Feeling Busy Three Words Location Location Location

Written By: Leslie  Rapparlie

Feeling Busy?  Three Words: Location, Location, Location.

By Leslie Rapparlie

 

Not long ago, it was easy to create versions of yourself.  This is me at work.  This is me on vacation.  This is me being a parent.  This is me as a student.  It was easy to separate one role from another and cultivate the various sides of our incredibly complex personalities.  But today, we’re all being pushed to have a single persona through our constant and ubiquitous connectivity—smartphones, laptops, work computers, all connected to the same Facebook page, email account, and twitter feed.  What does this mean for our “vacations” from everyday life?  Why do so many of us head to Eastern Long Island when we don’t really eliminate the same tweets, chirps, and dings that we hear all day long at the office?  What is it that makes us need to be busy no matter where we are?

Tim Kreider, in his recent New York Times article “The ‘Busy’ Trap,” suggests that we feel immense anxiety and guilt when we are not doing something to promote our work or when we might— gasp—take a quiet, unplugged moment for ourselves.  Jordan Weissman, in his Atlantic article “Why Only Yuppies Feel Busy: An Economic Theory,” attributes the complaints about time, or lack there of, to relative wealth—you either don’t have enough money; or if you do, the multitude of options that open to you require you to feel as though you don’t have enough time.  Both Kreider and Weissman are touching upon extremely relevant, yet new, issues that have resulted from the shift in ways of living that the Internet and other technological advances have created.  In all of this discussion, I began to wonder, is it also possible that busyness could also be more prevalent in some spaces than others?
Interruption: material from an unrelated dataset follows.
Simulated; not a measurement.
{"title": "H₂O adding across the Si–N back bond (to *NH) of (*N)₂(*NH)SiF, on β-Si₃N₄(0001) with 6.0 NH₂ and 6.0 NH per nm² (strained by +4%)", "sort": "addition across a back bond", "process": "chemical etching, by neutral molecules or atoms in a vacuum, with no ions, light or solvent", "equation": "(*N)₂(*NH)SiF + H₂O(g) → (*N)₂SiF(OH)···*NH₂", "notation": "A star marks an atom that is bound to the rest of the solid, a dot a dangling bond, and (g) one molecule or atom in the gas.", "surface": "β-Si₃N₄(0001) with 6.0 NH₂ and 6.0 NH per nm². The slab was stretched by 4% along both directions of its plane, and its held atoms kept their heights. On the reacting Si atom, F took the place of NH₂.", "molecules": ["H₂O, water"], "series": [{"series": "A molecule breaks one of a surface atom's bonds (the proton's relay: none; the surface: β-Si₃N₄(0001) with 6.0 NH₂ and 6.0 NH per nm²; the site: 1; the bond: to *NH (a back bond); the atom's end groups: F; the atom's bonds to the solid: 3; the strain, in %: 4)", "what_changes": "the etchant", "here": "H₂O"}, {"series": "A molecule breaks one of a surface atom's bonds (the etchant: H₂O; the proton's relay: none; the surface: β-Si₃N₄(0001) with 6.0 NH₂ and 6.0 NH per nm²; the site: 1; the bond: to *NH (a back bond); the atom's end groups: F; the atom's bonds to the solid: 3)", "what_changes": "the strain, in %", "here": "4"}], "method": {"slab": "The slab was cut from the bulk crystal, with five atomic planes. Its lowest layers are held at the bulk's places, and their cut bonds are capped with H. Its top was annealed with the learned potential PET-MAD-S 1.6, and r²SCAN+rVV10 then chose among several forms. For this record DFT relaxed all but the 60 held atoms of the slab's 157 (Si₄₅N₆₈H₄₃F), in a periodic cell of 13.68 by 13.68 Å at 120° (1.62 nm²) that is 25 Å high. The cell's sides and the held atoms' places were set beforehand, with our DFT code, another plane-wave PAW code.", "dft": "Plane-wave PAW DFT in VASP 6.6.1, with a cutoff of 500 eV, the Γ point alone, Gaussian smearing of 0.01 eV and a dipole correction. Each gas is one molecule in a box, at the same cutoff. The PAW datasets are VASP's F_GW_new, H_GW, N_GW_new, O_GW_new and Si, whose projectors are applied in real space on slabs. Structures were converged on r²SCAN+rVV10's own forces, to 0.03 eV/Å unless a doubt says otherwise, by our optimiser, in which a learned potential only chooses the next point. Each energy is then a single point from a fresh start, with its total moment held at a whole number. Where a closed shell on a slab had orbitals that polarise easily, or a narrow gap, a start with opposed moments was tried too, and a triplet if that won, if the gap was narrow or, in r²SCAN+rVV10, if one atom had filled and empty levels close together. A molecule with a small gap was tried at other total moments. Other methods began from r²SCAN+rVV10's moments, and on a slab kept an open shell's total. The lowest state is given, and that search can miss a lower one. The values in HSE06-D3(BJ), rev-vdW-DF2 and RPBE are such single points on r²SCAN+rVV10's structures, and not those methods' own minima or saddles. RPBE has no dispersion term, so can put a state that dispersion binds, as it does a large adsorbed molecule, far too high. Short launches in RPBE start each run, seed its spins, and print the charges of r²SCAN+rVV10's orbitals, which they then hold still. Their energies and forces, of which VASP can warn, aren't used.", "search": "Paths were searched with the potential PET-MAD (PET-MAD-S 1.6, learned from r²SCAN without spin), with D3(BJ) added. From 1 choice of reacting atoms it relaxed 179 poses with the bonds half made, tried to climb from 26 of them to saddles, and drove the bonds from 16 other starts, and found 42 paths, repeats included. 4 of the lowest paths were then tried in DFT. The record gives one that runs downhill from the gas if there is one, and otherwise the lowest, preferring those without side reactions. Each saddle has a negative curvature in DFT, and was followed down on both sides. A lower path, or another reaction altogether, may exist. Any barrier between the gas and the path's start wasn't searched for in DFT. Beside those counts, a second search from 39 new starts, with another learned potential, offered DFT one further path. The path that is given came from it. The lowest product was also sought by a second search, from new starts.", "clusters": "A value “on a cluster” is the slab's in HSE06-D3(BJ), plus the named method's less HSE06-D3(BJ)'s on H10FN3OSi2, which is cut from each structure around the reacting atoms, with H on its 7 cut bonds. A gas is its own cluster. Those runs are PySCF's, all-electron and scalar-relativistic (X2C), with density fitting and no counterpoise correction. The functionals are in x2c-TZVPPall with added diffuse functions, and the VV10 and rVV10 terms are evaluated on densities that were converged without them. CCSD(T) is on restricted Hartree–Fock orbitals in x2c-TZVPPall, with a frozen core, and without the empty natural orbitals that MP2 and HSE06 hardly fill. MP2 adds those orbitals and the step to x2c-QZVPPall with diffuse functions, without extrapolating. Whatever the cluster leaves out, such as most of a molecule's binding by dispersion, stays the hybrid's. As a test of the cut, the change from r²SCAN+rVV10 to HSE06-D3(BJ) in the barrier differs by 0.02 eV between cluster and slab, or 1% of that value. In six steps of deposition, ωB97M-V's values on a cluster lay a mean 0.07 eV (6%) from its values on the whole slab in our DFT code, mostly binding more, and 0.19 eV (25%) for one adsorption.", "zero_point_terms": "They are harmonic, from the vibrations of 10 atoms at and around the reacting bonds, with all the others held. DFT's are from central differences of 0.03 Å, which soften the turning of an X–H, so that a free H₂'s or HF's reads up to about 200i cm⁻¹. By an estimate on 1,800 cases, that moves a zero-point term by at most 0.02 eV (about 2% of a usual barrier), and a rate by over 0.3 decades in 4% of those with rates, and by 0.9 at most."}, "known_errors": ["Where 19 saddles from the same search were set against experiments, mostly for small molecules on silicon and metals, r²SCAN+rVV10's energy from the gas was off by 0.38 eV on average (76% of their mean size), and too low in 18. Against seven measured activation energies of eliminations from silanes, halodisilanes and germanes in the gas, r²SCAN+rVV10 with zero-point terms was off by 0.18 eV on average (8%), and missed our mark on the changes between like reactions (0.28 eV off, or about 100% of their mean size). On those molecules ωB97M-V (7%) and CCSD(T) (5%) met our marks. The highest step of one atom's removal didn't predict the measured activation energies of eight whole etches of Si and SiO₂, and missed our mark. Four of those, all by halogens or their atoms, had a stage for which no path to a stable product was found, and the other four were off by 1.0 eV on average (about 80%). These checks, and any counts of repeated searches, are from calculations in our DFT code, another code. The quickest 15 of 28 steps that were searched afresh in both codes had the same outcomes, and their r²SCAN+rVV10 barriers and other energies differed by a mean 0.012 eV (about 1%), and at most 0.04 eV. The other 13 are pending.", "In a random 32 steps with a whole barrier, a harder search from another seed moved that by a mean 0.02 eV (2%), and lowered no highest saddle by over 0.05 eV. Of eight with a partial or stray path, it lowered one by 1.05 eV (75% of those barriers' mean). Of 11 with no barrier, it gave a saddle in one. Of 127 steps that were searched with several choices of relay for the proton, which can't change the reaction energy, missed lower forms made that differ by over 0.1 eV (15% of its mean size) in seven, and by over 0.4 eV in two.", "Energies are electronic ones, extrapolated to no smearing, with no zero-point, thermal or entropy terms and no spin–orbit coupling. They hold for this slab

Or, perhaps with some groups of people more than others?  For example, the necessity of being occupied hits many of us more in New York City than on Southampton’s beaches, with other elite executives than with family, on an Avenue more than in Central Park, at work with colleagues than at a coffee shop with strangers.  So, could it be that a location or specific people impact our desire to be busy?

As we all know, place is a central part of how we define who we are.  Why else would “where are you from?” be one of the most common questions we ask of someone we’ve just met?  Where we are, where we grew up, where we now call home, and what those places mean to us, are all pieces of information we utilize to shape our understanding of self.  In his book Wisdom Sits in Places, Keith Basso touches upon this concept.  He says that certain localities prompt transformation, imagination, retrospection, curiosity, and remembrance and have done so for many cultures throughout time (Basso 5).  Of course, a large part of this “place-making” or “place-understanding” is sparked by the landscape and physicality of a space.  For many people,Eastern Long Islandwith its wide-open spaces and gorgeous vistas, offers an getaway from the compact streets and hectic avenues that promote the busy trap of the “real world.”  But is it the actual space that dictates the amount of busyness? Or, is it the people whom we are surrounded by, our community, that creates the need to be busy?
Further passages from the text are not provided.